After his release from a Union prisoner-of-war camp at the end of the Civil War, Rick's great-great-grandfather Theodore Constantine Bond homesteaded in St. Helena Parish, Louisiana, just north of Pine Grove along the east bank of a creek called Hog Branch which fed a few miles further down into the Tickfaw River.
Rick's great-grandfather Theodore Marshall Bond built the house where five generations of his family lived and worked. He married a part-Choctaw woman a head taller than him.

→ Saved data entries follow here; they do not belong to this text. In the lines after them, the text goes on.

amorphous InGaZnO₄ generated with a cooling rate of 3 K/ps, Zn atom (neighbours O at 1.93, 1.98 and 1.99 Å; nearest metal Ga at 2.99 Å; 2.12 Å from the defect) at an O vacancy (charge +1; the missing O was bonded to 1 In, 1 Ga and 2 Zn; nearest metals Ga at 1.8 Å, Zn at 2.1 Å, Zn at 2.5 Å, In at 2.6 Å and Ga at 3.5 Å)
functional: r2SCAN
remark: a learned potential made the glass; it may ionize in a larger cell; this form is never the stable one in HSE06
s-channel spin population in the atom's projector augmented-wave sphere: 0.037 electrons
on-site p spin magnetisation within the PAW radius: 0.037 electrons
n_d↑ − n_d↓ in the atom's PAW sphere: 0.008 electrons

non-crystalline Ga-Zn oxide of metal composition Ga:Zn = 2:1, H atom (neighbours Ga at 1.63 Å (which has 3 O), Ga at 1.84 Å (3 O); nearest O at 2.65 and 2.76 Å) at an O vacancy holding one H (charge 0; as H on metal; the missing O was bonded to 3 Ga; nearest metals Ga at 1.6 Å, Ga at 1.9 Å, Ga at 2.1 Å, Ga at 3.6 Å and Ga at 3.6 Å)
functional: HSE06 on r²SCAN geometries
remark: a learned potential made the glass; this form is never the stable one in HSE06
s-channel spin population in the atom's projector augmented-wave sphere: 0.029 electrons

Ga₂O₃ with an amorphous structure, Ga atom (neighbours O at 1.84, 1.85, 1.86 and 1.87 Å; nearest metal Ga at 2.93 Å; 2.75 Å from the defect) at interstitial H (charge 0; as H on metal; nearest metals Ga at 1.8 Å, Ga at 2.3 Å, Ga at 2.7 Å, Ga at 3.0 Å and Ga at 3.0 Å)
functional: r2SCAN
remark: a learned potential made the glass; this form is never the stable one in HSE06
s-channel spin population in the atom's projector augmented-wave sphere: -0.003 electrons
on-site p spin magnetisation within the PAW radius: -0.004 electrons
n_d↑ − n_d↓ in the atom's PAW sphere: 0.002 electrons

non-crystalline In–Ga–Zn oxide with [In]:[Ga]:[Zn] = 1:3:6, Zn atom (neighbours O at 1.94, 1.97, 1.97 and 2.15 Å; nearest metal Ga at 2.73 Å; 2.83 Å from the defect) at an O vacancy (charge +1; the missing O was bonded to 1 In, 1 Ga and 2 Zn; nearest metals Zn at 1.8 Å, Zn at 1.9 Å, Ga at 2.3 Å, In at 2.5 Å and Zn at 2.8 Å)
functional: r2SCAN
remark: a learned potential made the glass; this form is never the stable one in HSE06
s-channel spin population in the atom's projector augmented-wave sphere: -0.001 electrons
on-site p spin magnetisation within the PAW radius: 0.001 electrons
n_d↑ − n_d↓ in the atom's PAW sphere: 0.007 electrons

amorphous Ga-Zn oxide (Ga:Zn = 1:1), O atom (neighbours Zn at 1.92 Å (which has 4 O), Zn at 1.93 Å (5 O), Zn at 1.99 Å (4 O), Zn at 2.07 Å (4 O); 2.49 Å from the defect) at interstitial H (charge 0; as H on metal; nearest metals Zn at 1.7 Å, Zn at 2.4 Å, Ga at 2.6 Å, Zn at 2.9 Å and Ga at 3.0 Å)
functional: HSE06 on r²SCAN geometries
remark: a learned potential made the glass; this form is never the stable one in HSE06
s-channel spin population in the atom's projector augmented-wave sphere: 0.006 electrons
on-site p spin magnetisation within the PAW radius: 0.108 electrons

amorphous In-Ga-Zn oxide (In:Ga:Zn = 1:3:2), Zn atom (neighbours O at 1.93, 1.96 and 1.98 Å; nearest metal Ga at 2.91 Å; 2.03 Å from the defect) at an O vacancy (charge +1; the missing O was bonded to 2 Ga and 1 Zn; nearest metals Ga at 1.9 Å, Zn at 2.0 Å, Ga at 2.2 Å, Ga at 3.7 Å and Zn at 3.9 Å)
functional: LAK on r²SCAN geometries
remark: a learned potential made the glass; this form is never the stable one in HSE06
s-channel spin population in the atom's projector augmented-wave sphere: 0.024 electrons
on-site p spin magnetisation within the PAW radius: 0.030 electrons
n_d↑ − n_d↓ in the atom's PAW sphere: 0.007 electrons

amorphous In-Ga-Zn oxide (In:Ga:Zn = 1:2:1), In atom (neighbours O at 2.05, 2.09, 2.13, 2.19, 2.23 and 2.59 Å; nearest metal Ga at 2.79 Å; 4.06 Å from the defect) at interstitial H (charge 0; as H on metal; nearest metals Zn at 1.7 Å, Ga at 2.3 Å, Ga at 2.6 Å, Ga at 2.9 Å and Ga at 3.0 Å)
functional: r2SCAN
remark: a learned potential made the glass; this form is never the stable one in HSE06
s-channel spin population in the atom's projector augmented-wave sphere: -0.001 electrons
on-site p spin magnetisation within the PAW radius: 0.001 electrons
n_d↑ − n_d↓ in the atom's PAW sphere: 0.001 electrons

amorphous In-Ga-Zn oxide (In:Ga:Zn = 5:1:6), In atom (neighbours O at 2.01, 2.09, 2.12 and 2.18 Å; nearest metal Zn at 2.92 Å; 2.03 Å from the defect) at an O vacancy (charge +1; the missing O was bonded to 2 In, 1 Ga and 1 Zn; nearest metals Ga at 1.8 Å, In at 2.0 Å, Zn at 2.4 Å, In at 2.7 Å and In at 3.6 Å)
functional: LAK on r²SCAN geometries
remark: a learned potential made the glass; this form is never the stable one in HSE06
s-channel spin population in the atom's projector augmented-wave sphere: 0.022 electrons
on-site p spin magnetisation within the PAW radius: 0.029 electrons
n_d↑ − n_d↓ in the atom's PAW sphere: 0.017 electrons

amorphous Ga-Zn oxide (Ga:Zn = 5:1), Ga atom (neighbours O at 1.84, 1.86, 1.86 and 1.97 Å; nearest metal Ga at 2.85 Å; 4.83 Å from the defect) at an O vacancy (charge +1; the missing O was bonded to 3 Ga; nearest metals Ga at 1.8 Å, Ga at 2.1 Å, Ga at 2.6 Å, Ga at 3.1 Å and Ga at 3.1 Å)
functional: r2SCAN
remark: a learned potential made the glass; this form is never the stable one in HSE06
s-channel spin population in the atom's projector augmented-wave sphere: 0.001 electrons
on-site p spin magnetisation within the PAW radius: 0.001 electrons
n_d↑ − n_d↓ in the atom's PAW sphere: 0.001 electrons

Rick's grandfather Newman Leon Bond taught him how to track game out past the old hickory nut tree, skin catfish reeled in from the pond, and haul hay and salt blocks to the cows, and to say the prayer before the collection at church. Rick learned a lot things the old-fashioned way from the old men: how to tune up a car, whittle a rabbit trap, hoe a long row of field peas, hunt squirrels and coons, jitterbug, catch a football, keep his word, and to clean his plate at dinnertime.

But Rick learned to play bass by following his momma Carolyn Rose Bond’s mighty left hand as it pumped out boogie-tinged gospel on the upright Baldwin piano at
Shiloh Church. She rocked the heavy Baptist quarter-notes and swung the equally-inspired spiritual eighths with a force that transcended motherhood and mortality.
After piano lessons at six and guitar lessons at seven, Rick bought his first bass, a Cortley Precision copy made in Japan in 1976, with the money from his summer job. By high school, Rick was anchoring "Kasino," a Skynyrd- inspired rock band that was playing honky-tonks and festivals throughout the South. His best friend since grade school, Chris Raymond (who later became his brother-in-law) sang in the band.
Music and religion and family and fishing and football and alcohol and friends. As with Hog Branch, everything just flowed lazily downhill from there.